Reading text

########

As you begin to walk, allow yourself to find the pace your body wants to go. This pace may change as you walk. 

If you share the path with others, feel free to pass around one another. Let other people move around you as well. 

The labyrinth is a two-way path. Those entering will meet those coming out those coming out will meet those entering. You may choose to acknowledge one another with a smile or a touch as you pass, or maintain your inward focus by refraining from eye contact.

Listen to your body
Does it want to walk, dance, skip or run the labyrinth? You may even want to sit quietly in a particular place for a time.

Over the centuries, people have patterned their labyrinth walk in this way:

Going in - releasing
Seek to quiet your mind, soul, heart and body. This is a time of letting go, of releasing, of emptying, of cleansing.

As you enter the labyrinth you may find it helpful to pause at the threshold, offer a prayer of thanksgiving for this time, and set an intention for your walk. It could be as simple as

I come to...
experience the labyrinth
center in my deepest self
pray and seek God's wisdom
enjoy the movement of my body
seek God's guidance with a decision
clarify my thoughts/feelings
honor a transition in my life
release a memory, despair or grief
express gratitude to God
ask a question

Arriving at the center - receiving
Enter the center with an open heart and mind. Come to this place of rest, prayer and reflection. Sit, stand, lay down, stay a long while or a short while. Seek illumination and inspiration at the center of the labyrinth, the center of ourselves, where we commune with God.

Going out - returning
When you are ready, walk out the same path you walked in. Carry your unique experience out into the world. It may be a refreshed spirit, renewed vision, calm, peace, gratitude, understanding forgiveness.

As you leave the labyrinth, ponder what touched you, inspired you, challenged you or surprised you. A prayer of thanksgiving may also seem an appropriate closure to this time. You may also wish to let the experience unfold as it will.

########

Problems to work on
1 – Do these statements agree with the text on walking the labyrinth: (a) a walker has to keep one pace from start to finish, (b) lying down at the center is allowed, (c) walkers leave by a different path from the one they came in on? Give yes or no for each, with the deciding words quoted exactly.
2 – Into which three stages does the text on walking the labyrinth divide the walk that people have followed over the centuries? List each stage together with the word that follows its dash.

########

DFT results

formula	space group	system	functional	remark	result
FeSi	Pm-3m	+2% biaxial strain in the (110) plane, other dimensions held	GGA-PBEsol	doubtful	mean magnitude of the group velocity on the Fermi surface 1.653 10⁵ m/s
SrLaZnIn	F-43m, cubic	-	MACE-MPA-0 (machine-learned potential)	-	lowest zone-centre optic mode frequency (negative when imaginary) 62.66 cm^-1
Computed values

Gd5Y3O12 (space group I212121), (101) surface, ending in GdO3 over 2 Gd, from the bulk band edges by HSE06 -> electron affinity (EA) 0.23 eV
YSbF8 (space group P21/m), (100) surface, ending in F over half a plane of F and Sb, from the bulk band edges by HSE06 -> electron affinity (EA) 5.06 eV
AlSiCN(11-20) slab (space group #156), terminated by AlSiCN over AlSiCN, from the bulk band edges by HSE06 -> electron affinity (EA) 1.76 eV
low-temperature clinopyroxene LiCrSi2O6(110) slab, terminated by 2 O over 2 Cr, from the bulk band edges by HSE06 -> electron affinity (EA) 2.75 eV
Mg3CdTe4(100) slab (space group #215), terminated by Cd (out of MgCd) over 2 Te, from the bulk band edges by HSE06 -> electron affinity (EA) 3.29 eV
SrMnO3 (space group Pm-3m), (110) surface, ending in half a plane of O over SrMnO, from the bulk band edges by r2SCAN+U -> electron affinity (EA) 5.69 eV
C28H22CuN8O6 (space group P-1), (010) surface, ending in half a plane of H over H, from the bulk band edges by r2SCAN+rVV10 -> electron affinity (EA) 3.49 eV
Y2Ti2O7(010) slab (space group #12), terminated by Y over 2 O, from the bulk band edges by HSE06 -> electron affinity (EA) 0.96 eV
SiS2(100) slab (space group #14), terminated by S over S and Si, from the bulk band edges by r2SCAN+rVV10 -> electron affinity (EA) 3.39 eV
Nd2NCl3(110) slab (space group #60), terminated by a half layer of Cl over Cl, from the bulk band edges by r²SCAN (remark: 4f levels left out) -> electron affinity (EA) 2.63 eV
LuV2O6 (space group P-1), (001) surface, ending in O over O and V, from the bulk band edges by HSE06 -> electron affinity (EA) 4.67 eV
SnSe5(100) slab (space group #12), terminated by 2 Se over SnSe, from the bulk band edges by r2SCAN+rVV10 -> electron affinity (EA) 5.41 eV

########

Answers by item number
1 –
(a) No: "This pace may change as you walk."
(b) Yes: "Sit, stand, lay down, stay a long while or a short while."
(c) No: "walk out the same path you walked in"

2 –
- Going in - releasing
- Arriving at the center - receiving
- Going out - returning